The People of Gibraltar
711-1492 - Medieval Gibraltar – Part 21 – The Nun’s Well





THE NUN’S WELL


When I lived in Gibraltar during the 1950s, it never crossed my mind to have a look at that enigmatic underground structure known as the Nuns' Well. In fact, I didn't know it existed. 


The actual cistern in lies underground. The crenellated structure shown in the photograph was built by the Royal Engineers in 1988 (2012)

The "well" is an underground chamber, perhaps of Moorish origin or older, located at Europa point. The oldest map reference available is that on a sketch by the Dutch Map maker, Anton Van den Wygaerde dated 1567. This version seems to show a structure with 20 pillars not all of them with supporting arches. 


Extreme bottom left under the title "Banias morisca" (?) – Moorish Baths (?) ( 1567 - Anton Van den Wyngaerde ) 

A 17th century Spanish engineer also includes it in his well-known map of the Bay in rather less detail than Wyngaerde. He labels it "cisternas".


Cisternas (1608 Cristóbal de Rojas)

The oldest written reference that I have been able to trace is the following:
Pedro Barrantes Maldonado – Diálogo – 1540
A la parte de los Tarfes y corral de Fez ninguna agua natural hay para beber, salvo la de un aljibe, que en aquella parte se hace, donde se recogen aguas llovedizas, el cual se hizo en tiempo de moros ó de gentiles, con veinte arcos y pilares debajo de tierra, cosa muy superba y notable; y desta agua se aprovechan los que tratan en aquella parte. 
The second oldest written reference, is this one:
Alonso Hernández del Portillo - 1620s
Más adelante volviendo al occidente se ofrece otro edificio admirable de unas cisternas para recogimiento de agua, tal que osaría yo afirmar si fue obra de moros o más antigua que ellos. Está hecho a forma de paralelogramo, que es un cuadrado imperfecto. Tiene de largo 78 pies, de latitud 48 y para sostener el terrado que lo cubre tiene 22 pilares de ladrillo.

* Task prompt:
Use the text about the Nun's Well to answer these questions briefly.
1. Who built the crenellated structure shown in the photograph, and in what year?
2. What label does the 17th century Spanish engineer give the place on his map of the Bay?
3. How many brick pillars does the passage by Alonso Hernández del Portillo mention?

* Data to examine:
Relaxed structures: MgZn3Sn2Si2N8

A uniaxial stress strained MgZn3Sn2Si2N8 along [100]. Positive strain is tensile. Indices refer to the conventional cell of the ordered crystal (C2). On the tetragonal axes of the simpler crystal in which Zn and Mg aren't told apart, [100] is of the type <110>. The atoms and the rest of the lattice relaxed, so that the only stress is the imposed one.

MgZn3Sn2Si2N8 (C2), -1.2% uniaxial strain along [100], relaxed in PBE (VASP):
{"group": "C2", "cell": {"a": 6.523, "b": 9.03, "c": 6.597, "beta": 90.03}, "sites": [["Mg", "2b", 0, 0.501, 0.5], ["N", "4c", 0.0016, 0.1114, 0.2795], ["N", "4c", 0.0018, 0.6125, 0.7797], ["N", "4c", 0.2211, 0.3878, 0.0033], ["N", "4c", 0.2217, 0.8865, 0.5], ["Si", "2a", 0, 0.5021, 0], ["Si", "2b", 0, 0.9982, 0.5], ["Sn", "4c", 0.2498, 0.7506, 0.2475], ["Zn", "2a", 0, 0.0004, 0], ["Zn", "4c", 0.25, 0.7504, 0.749]]}

MgZn3Sn2Si2N8 (C2), +1.2% uniaxial strain along [100], relaxed in PBE (VASP):
{"group": "C2", "cell": {"a": 6.681, "b": 8.895, "c": 6.608, "beta": 90.03}, "sites": [["Mg", "2a", 0, 0.0012, 0], ["N", "4c", 0.0011, 0.3873, 0.2207], ["N", "4c", 0.0015, 0.8871, 0.7208], ["N", "4c", 0.2198, 0.1115, 0.497], ["N", "4c", 0.2199, 0.6125, 0.0002], ["Si", "2a", 0, 0.5019, 0], ["Si", "2b", 0, 0.9986, 0.5], ["Sn", "4c", 0.2491, 0.7506, 0.2525], ["Zn", "2b", 0, 0.4997, 0.5], ["Zn", "4c", 0.2496, 0.7504, 0.7508]]}

MgZn3Sn2Si2N8 (C2), +2.4% uniaxial strain along [100], relaxed in PBE (VASP):
{"group": "C2", "cell": {"a": 6.76, "b": 8.825, "c": 6.613, "beta": 90.04}, "sites": [["Mg", "2a", 0, 0.0022, 0], ["N", "4c", 0.0007, 0.3867, 0.2208], ["N", "4c", 0.0014, 0.887, 0.721], ["N", "4c", 0.219, 0.612, 0.0003], ["N", "4c", 0.2192, 0.1112, 0.4972], ["Si", "2a", 0, 0.502, 0], ["Si", "2b", 0, 0.9989, 0.5], ["Sn", "4c", 0.2487, 0.7512, 0.2524], ["Zn", "2b", 0, 0.4994, 0.5], ["Zn", "4c", 0.2494, 0.7506, 0.7507]]}

MgZn3Sn2Si2N8 (C2), +2.4% uniaxial strain along [100], other dimensions held, relaxed in PBE (VASP):
{"group": "C2", "cell": {"a": 6.76, "b": 8.964, "c": 6.602, "beta": 90.0}, "sites": [["Mg", "2a", 0, 0.0021, 0], ["N", "4c", 0.0004, 0.3868, 0.2207], ["N", "4c", 0.001, 0.8868, 0.7208], ["N", "4c", 0.2187, 0.6121, 0.0005], ["N", "4c", 0.2187, 0.1112, 0.4975], ["Si", "2a", 0, 0.5021, 0], ["Si", "2b", 0, 0.9989, 0.5], ["Sn", "4c", 0.2488, 0.7512, 0.2524], ["Zn", "2b", 0, 0.4994, 0.5], ["Zn", "4c", 0.2495, 0.7506, 0.7507]]}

* Answer section:
1. The Royal Engineers, in 1988.
2. "cisternas"
3. 22